6. Impact of Contracting Out
One of the most defining features of SERPS, especially in the pre-1997 era, was the option for individuals to contract out through an occupational or private pension scheme.
If an employee was contracted out:
- They and their employer paid reduced National Insurance contributions
- The government transferred the responsibility for the equivalent additional pension to the private pension provider
- The private scheme had to guarantee a minimum pension known as the Guaranteed Minimum Pension (GMP)
This feature significantly impacted how much state pension a person would eventually receive. Those who were contracted out did not get a SERPS payment from the state for the years they were opted out, although their private pension had to compensate for it.

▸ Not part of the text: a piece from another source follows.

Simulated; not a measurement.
{"material": "amorphous C₅₄H₃₇Si₉ at 2.378 g/cm³", "nominal_atomic_percent": {"C": 54.0, "H": 37.0, "Si": 9.0}, "how_its_cells_were_made": "Learned potentials (NEPs) cooled 6 melts of about 135 atoms (starting temperature 4000 K) at 8.8 to 140 K/ps, at the stated density. Of several coolings of each, the amorphous one of lowest energy was annealed by the learned potential PET-MAD. The amorphous ones were 6 from NEP89. VASP, in r²SCAN+rVV10 without spin, then relaxed each glass's atoms at 0 K. Springs hindered gas molecules from forming while it was hot. The density is an input. So fast a quench leaves far more dangling bonds than a real film has, and the composition may really crystallise or unmix.", "cell": "Number 1 of 6. One cell's values scatter about the glass's.", "atoms_in_the_cell": {"C": 73, "H": 50, "Si": 12}, "structure": {"method": "A learned potential's quench, last relaxed in r²SCAN+rVV10 by our DFT code.", "cubic_cell_side_angstrom": 9.593, "positions_angstrom": {"C": [[8.25, 4.73, 9.1], [1.0, 7.77, 3.82], [3.93, 2.26, 0.06], [4.3, 9.25, 1.93], [4.33, 4.02, 5.39], [5.01, 5.17, 7.31], [6.79, 7.47, 9.31], [3.89, 4.64, 6.64], [6.32, 4.52, 7.43], [4.53, 4.43, 2.47], [0.14, 0.1, 2.43], [6.71, 2.2, 4.46], [3.76, 0.07, 8.4], [9.42, 9.54, 7.75], [9.4, 6.45, 1.78], [8.46, 9.13, 8.66], [2.08, 3.22, 5.08], [5.51, 8.83, 6.75], [8.15, 1.86, 9.44], [6.75, 0.13, 0.7], [3.85, 5.74, 3.01], [5.58, 7.77, 5.69], [6.97, 0.68, 4.37], [6.07, 6.21, 9.03], [6.39, 0.99, 1.75], [1.56, 8.75, 6.11], [6.16, 8.42, 0.5], [8.03, 4.13, 0.88], [4.9, 8.18, 1.12], [4.47, 4.52, 0.96], [8.97, 2.35, 8.44], [2.56, 4.72, 7.02], [0.25, 8.6, 6.79], [7.75, 2.7, 0.88], [1.55, 1.78, 0.4], [1.57, 4.2, 6.09], [7.4, 2.85, 5.66], [3.81, 3.28, 3.14], [4.0, 7.33, 7.81], [0.89, 9.19, 1.23], [8.25, 3.79, 3.62], [8.09, 7.7, 8.66], [2.6, 9.26, 9.11], [5.0, 6.32, 8.0], [5.85, 9.54, 3.8], [6.6, 3.15, 6.93], [4.4, 1.38, 8.55], [1.86, 8.68, 4.62], [3.23, 3.92, 4.4], [6.95, 5.1, 8.48], [1.7, 0.44, 0.32], [7.83, 0.47, 9.47], [4.22, 6.97, 1.0], [7.13, 2.18, 2.0], [4.88, 3.41, 0.07], [4.44, 8.71, 7.67], [5.21, 5.84, 0.7], [2.91, 5.41, 4.15], [6.45, 0.18, 6.73], [0.02, 1.41, 7.54], [7.47, 0.16, 5.69], [2.52, 1.93, 5.75], [1.3, 4.01, 2.14], [5.41, 0.36, 2.61], [8.26, 3.96, 5.11], [3.18, 6.48, 1.91], [8.51, 7.52, 2.43], [2.51, 2.75, 9.48], [5.42, 8.22, 4.27], [9.11, 3.8, 8.24], [3.63, 1.11, 5.16], [9.34, 8.47, 3.31], [7.32, 2.83, 3.27]], "H": [[7.99, 8.12, 1.69], [4.62, 1.47, 5.4], [1.04, 1.71, 7.34], [4.34, 1.95, 7.62], [8.83, 0.61, 2.11], [3.6, 8.8, 2.63], [4.84, 6.99, 5.82], [5.57, 4.44, 2.81], [2.18, 9.42, 6.67], [3.55, 1.01, 4.09], [3.48, 7.0, 6.88], [4.52, 2.5, 3.37], [5.18, 4.58, 4.97], [4.79, 3.79, 8.66], [5.65, 2.65, 6.85], [7.79, 0.58, 3.67], [3.99, 1.77, 1.02], [2.9, 8.35, 4.55], [6.53, 7.24, 5.79], [0.57, 3.95, 8.56], [0.73, 0.84, 2.97], [5.89, 3.06, 0.19], [2.36, 2.96, 8.41], [4.4, 8.07, 3.97], [7.72, 7.04, 3.02], [1.84, 0.08, 4.18], [1.3, 2.99, 4.35], [3.69, 0.31, 1.31], [3.63, 0.13, 5.61], [5.46, 1.21, 8.73], [2.75, 2.13, 6.79], [3.07, 2.79, 2.53], [7.15, 4.61, 1.33], [0.29, 8.5, 0.65], [1.64, 1.3, 5.74], [1.69, 4.42, 3.05], [4.66, 6.35, 3.39], [3.33, 5.96, 5.01], [7.05, 2.64, 7.77], [5.64, 2.35, 4.44], [6.47, 0.93, 7.48], [0.7, 2.11, 0.97], [5.94, 5.94, 1.52], [1.27, 2.94, 2.3], [0.02, 1.5, 4.76], [4.7, 3.04, 5.59], [5.99, 7.51, 3.65], [8.76, 8.8, 4.15], [7.85, 8.75, 5.55], [1.75, 8.61, 1.67]], "Si": [[2.53, 4.47, 0.78], [1.52, 7.03, 6.8], [8.75, 7.05, 6.93], [8.2, 5.92, 4.99], [1.53, 6.98, 2.29], [9.2, 4.64, 2.24], [1.74, 5.6, 8.59], [2.78, 7.47, 9.18], [8.69, 1.5, 5.9], [9.44, 4.42, 6.45], [9.29, 6.32, 9.5], [1.08, 6.05, 4.76]]}}, "density": {"method": "It's an input.", "g_per_cm3": 2.38}, "pressure": {"method": "The static pressure at that density, in r²SCAN+rVV10 by our DFT code.", "known_error": "It was within 1.5 GPa of VASP's in 19 films. It depends on the quench, and isn't a prediction of a deposited film's stress.", "caution": "Some of these results are doubtful; see the notes after them.", "gpa": 16.5, "notes_on_the_results": {"caution": ["At this density the quenched network is strongly compressed, so the values below aren't those of a film that is free of stress."]}}, "thermal_conductivity": {"method": "Calculated by the harmonic theory of Allen and Feldman, in r²SCAN+rVV10 without spin, by our plane-wave PAW DFT code. That relaxed the cell's atoms again at its volume, to 0.003 eV/Å, and found its force constants by perturbation theory, at 500 eV and the k-point (¼, ¼, ¼). They were interpolated to 4×4×4 wavevectors. The long-ranged forces of the Born charges are left out in this cell, where the filled and empty levels at that k-point, which may be a defect's, lie within 0.5 eV, and the levels there are smeared by 0.05 eV. A mode's diffusivity sums its couplings to the others by the heat flux, and we gave that sum's delta function a Gaussian's standard deviation of 2.5 meV, which is four spacings of the lower half of the modes. The modes have Bose–Einstein statistics, and the structure is frozen at every temperature. Anharmonicity, the long free paths of sound waves, any electrons' heat and a film's interfaces are left out.", "known_error": "It failed its check, and can read far too low. For 17 films of silicon nitride, silicon and carbon at room temperature, it gave a median 0.7 of the measured value, and 0.4 to 1.0 for eight in ten. It told them apart no better than one constant does. Hydrogenated silicon came out at a third of the measured value, and a bulk diamond-like carbon at under a tenth. Three carbon films read 0.8 to 1.5 at room temperature, and 0.4 to 0.9 at 100 K.", "cautions": ["Some of these results are doubtful; see the notes after them."], "at_300_k_w_per_m_k": 1.16, "along_x_y_and_z_at_300_k_w_per_m_k": [0.873, 1.3, 1.31], "by_temperature_w_per_m_k": {"100 K": 0.403, "150 K": 0.656, "200 K": 0.863, "250 K": 1.03, "300 K": 1.16, "400 K": 1.35, "500 K": 1.48, "600 K": 1.57}, "notes_on_the_results": {"cautions": ["In this cell, halving or doubling the Gaussian changes the value at 100 K by 10%."]}}, "run_times": ["r²SCAN+rVV10 relaxation, perturbation theory and Allen–Feldman sums in our DFT code (135 atoms): 495 s on 16 vCPUs (AMD EPYC)."]}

7. Legacy Status and Ongoing Payments
Although SERPS has been replaced by the State Second Pension (S2P) in 2002 and later by the new State Pension in 2016, the pre-1997 additional pension is still paid out to pensioners today who built up entitlement during its active years.
- It remains a separate component of the total state pension payment
- It is factored into pension forecasts for those who reached State Pension Age before April 2016
- It may be adjusted due to equalisation requirements for contracted-out members, particularly women and men with differing entitlements
Understanding its features helps individuals interpret their pension breakdown and ensure they are receiving the correct amount based on their work history.
How Is the Pre 1997 Additional State Pension Calculated?
The calculation for the additional state pension earned under SERPS was based on an individual’s earnings between the LEL and UEL, over qualifying years. A percentage of the average earnings was then used to determine the pension.
Key factors in the calculation:
- The number of qualifying years between 1978 and 1997
- The annual earnings in those years, revalued in line with inflation
- The SERPS accrual rate, which started at 25%
Below is an example of how this might look in simplified terms:
Example Calculation of SERPS for Pre-1997
| Year | Annual Earnings | Earnings Above LEL | Revalued Earnings | Accrual Rate | Annual SERPS Accrued |
| 1985 | £12,000 | £9,000 | £18,500 | 25% | £4,625 |
| 1990 | £15,000 | £11,500 | £21,800 | 25% | £5,450 |
| 1995 | £17,000 | £13,500 | £24,600 | 25% | £6,150 |
Note: Values are for illustrative purposes only. Actual calculations are performed by the DWP based on specific historical earnings and national thresholds.
The final amount received in retirement would be the sum of these accruals over the qualifying period. The Department for Work and Pensions would apply revaluation factors to adjust earnings for inflation, ensuring that pensioners received a fair and current-value benefit.
What Happens If Someone Was Contracted Out?

Being contracted out meant that instead of contributing to SERPS, an employee and their employer contributed to a private or occupational pension scheme.
In return, the individual received a lower NI rate, and their pension scheme had to promise a minimum benefit called the Guaranteed Minimum Pension (GMP).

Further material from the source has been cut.